**Things to do**
1. According to the passage on publish-time scrubbing, what does cleanup become once a repo, post, release note, screenshot, or exported bundle is public?
2. List every kind of detail that the passage on publish-time scrubbing says is caught before notes, guides, drafts, exports, or commits leave the host.

(Beginning of Passage provided)

Publish-Time Scrubbing

Tested on: deterministic scrubber templates, content-guard public repo policy, git pre-push boundary checks
Last updated: 2026-05-11

Scrub at the moment artifacts leave the private workspace, not after they are already public.

What this is

Publish-time scrubbing is the outbound boundary for a private agent stack. It catches private hostnames, local endpoints, filesystem paths, operator identifiers, tokens, and account details before notes, guides, drafts, exports, or commits leave the host.

The rule is simple: private workspaces can contain private facts, public artifacts cannot. Scrub and scan the artifact at the boundary where it moves from private to public.

Why this way

Trying to scrub every private chat message makes the agent worse. Sometimes the operator needs the exact service name, path, port, or hostname inside a private session. Scrubbing there destroys useful context and creates false confidence.

Waiting until after publish is worse. Once a repo, post, release note, screenshot, or exported bundle is public, cleanup becomes incident response.

The reliable middle ground is a publish boundary:

private workspace stays useful
staged artifact gets deterministic replacements
scanner blocks known leak classes
human reviews the scrubbed diff
release proceeds only after the artifact is public-safe

This is a workflow, not a prompt. The model may help write, but deterministic tools decide what crosses the boundary.

(End of Passage provided)
(Beginning of Recorded information)

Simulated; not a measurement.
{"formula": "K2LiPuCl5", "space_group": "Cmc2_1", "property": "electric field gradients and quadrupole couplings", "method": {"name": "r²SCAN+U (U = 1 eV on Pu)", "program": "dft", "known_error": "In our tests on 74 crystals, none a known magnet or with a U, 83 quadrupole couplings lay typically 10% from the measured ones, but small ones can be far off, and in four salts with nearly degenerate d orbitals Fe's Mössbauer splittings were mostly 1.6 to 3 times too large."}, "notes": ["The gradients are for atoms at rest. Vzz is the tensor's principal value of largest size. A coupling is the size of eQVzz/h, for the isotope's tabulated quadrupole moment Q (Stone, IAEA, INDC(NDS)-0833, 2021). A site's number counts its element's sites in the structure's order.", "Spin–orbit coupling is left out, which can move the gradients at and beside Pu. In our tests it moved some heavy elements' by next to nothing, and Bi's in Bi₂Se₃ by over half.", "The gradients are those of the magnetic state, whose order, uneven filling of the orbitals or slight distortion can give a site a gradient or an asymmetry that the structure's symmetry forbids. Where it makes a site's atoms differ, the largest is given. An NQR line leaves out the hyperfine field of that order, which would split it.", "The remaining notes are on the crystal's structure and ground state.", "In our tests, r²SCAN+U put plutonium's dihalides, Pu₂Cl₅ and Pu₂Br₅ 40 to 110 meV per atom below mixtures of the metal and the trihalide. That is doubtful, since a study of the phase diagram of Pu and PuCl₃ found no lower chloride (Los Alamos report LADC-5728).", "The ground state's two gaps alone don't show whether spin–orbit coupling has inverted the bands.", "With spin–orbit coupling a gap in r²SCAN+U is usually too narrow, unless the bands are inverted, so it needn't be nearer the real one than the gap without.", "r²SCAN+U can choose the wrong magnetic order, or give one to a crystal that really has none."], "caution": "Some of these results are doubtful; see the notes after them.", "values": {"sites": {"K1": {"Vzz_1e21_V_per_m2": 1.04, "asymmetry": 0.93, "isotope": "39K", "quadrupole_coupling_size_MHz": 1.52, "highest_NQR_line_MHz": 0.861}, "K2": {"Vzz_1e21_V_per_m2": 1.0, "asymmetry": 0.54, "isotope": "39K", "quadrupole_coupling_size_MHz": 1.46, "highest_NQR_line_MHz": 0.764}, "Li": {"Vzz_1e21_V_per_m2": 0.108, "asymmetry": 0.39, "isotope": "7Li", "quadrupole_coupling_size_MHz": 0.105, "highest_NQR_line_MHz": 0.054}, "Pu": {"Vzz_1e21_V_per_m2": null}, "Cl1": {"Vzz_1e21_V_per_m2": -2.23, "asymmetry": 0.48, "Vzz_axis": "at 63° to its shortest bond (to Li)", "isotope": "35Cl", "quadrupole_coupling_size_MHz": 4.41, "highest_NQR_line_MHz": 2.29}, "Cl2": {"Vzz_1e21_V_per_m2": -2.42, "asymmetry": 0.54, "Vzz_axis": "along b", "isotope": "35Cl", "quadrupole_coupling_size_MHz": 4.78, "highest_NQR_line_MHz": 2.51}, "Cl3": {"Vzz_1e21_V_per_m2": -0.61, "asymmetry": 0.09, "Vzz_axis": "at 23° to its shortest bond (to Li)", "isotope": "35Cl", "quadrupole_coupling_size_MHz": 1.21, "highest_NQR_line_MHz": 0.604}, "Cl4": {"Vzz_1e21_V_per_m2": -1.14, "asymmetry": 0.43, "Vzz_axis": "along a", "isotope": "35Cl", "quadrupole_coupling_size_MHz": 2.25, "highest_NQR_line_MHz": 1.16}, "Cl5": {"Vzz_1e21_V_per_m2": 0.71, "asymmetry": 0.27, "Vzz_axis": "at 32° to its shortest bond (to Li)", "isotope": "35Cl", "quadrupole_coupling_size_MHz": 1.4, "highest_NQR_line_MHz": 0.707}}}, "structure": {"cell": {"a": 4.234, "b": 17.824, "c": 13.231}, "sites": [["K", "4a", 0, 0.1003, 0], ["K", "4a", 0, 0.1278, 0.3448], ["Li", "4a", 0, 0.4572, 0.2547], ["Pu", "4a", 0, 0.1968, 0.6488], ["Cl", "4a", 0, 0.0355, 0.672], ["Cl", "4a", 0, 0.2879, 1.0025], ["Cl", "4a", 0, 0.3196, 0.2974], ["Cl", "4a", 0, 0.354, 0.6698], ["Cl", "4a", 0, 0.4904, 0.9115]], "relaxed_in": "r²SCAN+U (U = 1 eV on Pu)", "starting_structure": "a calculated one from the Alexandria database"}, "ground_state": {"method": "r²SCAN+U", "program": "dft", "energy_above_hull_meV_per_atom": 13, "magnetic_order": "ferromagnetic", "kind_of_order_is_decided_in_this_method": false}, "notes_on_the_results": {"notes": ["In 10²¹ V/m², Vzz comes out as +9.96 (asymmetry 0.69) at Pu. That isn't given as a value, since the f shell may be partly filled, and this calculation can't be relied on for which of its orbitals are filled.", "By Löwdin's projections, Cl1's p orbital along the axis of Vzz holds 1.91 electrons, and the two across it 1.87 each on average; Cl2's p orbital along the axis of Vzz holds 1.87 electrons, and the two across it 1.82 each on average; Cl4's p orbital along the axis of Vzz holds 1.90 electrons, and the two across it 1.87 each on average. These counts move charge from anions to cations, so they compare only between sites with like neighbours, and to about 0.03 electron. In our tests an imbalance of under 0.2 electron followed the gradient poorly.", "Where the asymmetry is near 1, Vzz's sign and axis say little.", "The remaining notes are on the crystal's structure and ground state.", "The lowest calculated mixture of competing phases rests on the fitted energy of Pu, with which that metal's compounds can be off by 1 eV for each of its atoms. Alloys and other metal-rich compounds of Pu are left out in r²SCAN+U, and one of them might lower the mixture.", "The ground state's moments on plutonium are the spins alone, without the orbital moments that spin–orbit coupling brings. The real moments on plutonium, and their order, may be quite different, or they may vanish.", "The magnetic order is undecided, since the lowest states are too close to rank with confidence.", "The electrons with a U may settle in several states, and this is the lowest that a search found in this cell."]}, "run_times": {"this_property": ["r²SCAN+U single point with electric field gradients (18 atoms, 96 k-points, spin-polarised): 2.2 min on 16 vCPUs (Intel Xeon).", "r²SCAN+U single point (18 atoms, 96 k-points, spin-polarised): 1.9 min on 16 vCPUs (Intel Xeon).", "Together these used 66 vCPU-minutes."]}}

(End of Recorded information)

**Solutions below**
1. Incident response.

2. Private hostnames, local endpoints, filesystem paths, operator identifiers, tokens, and account details.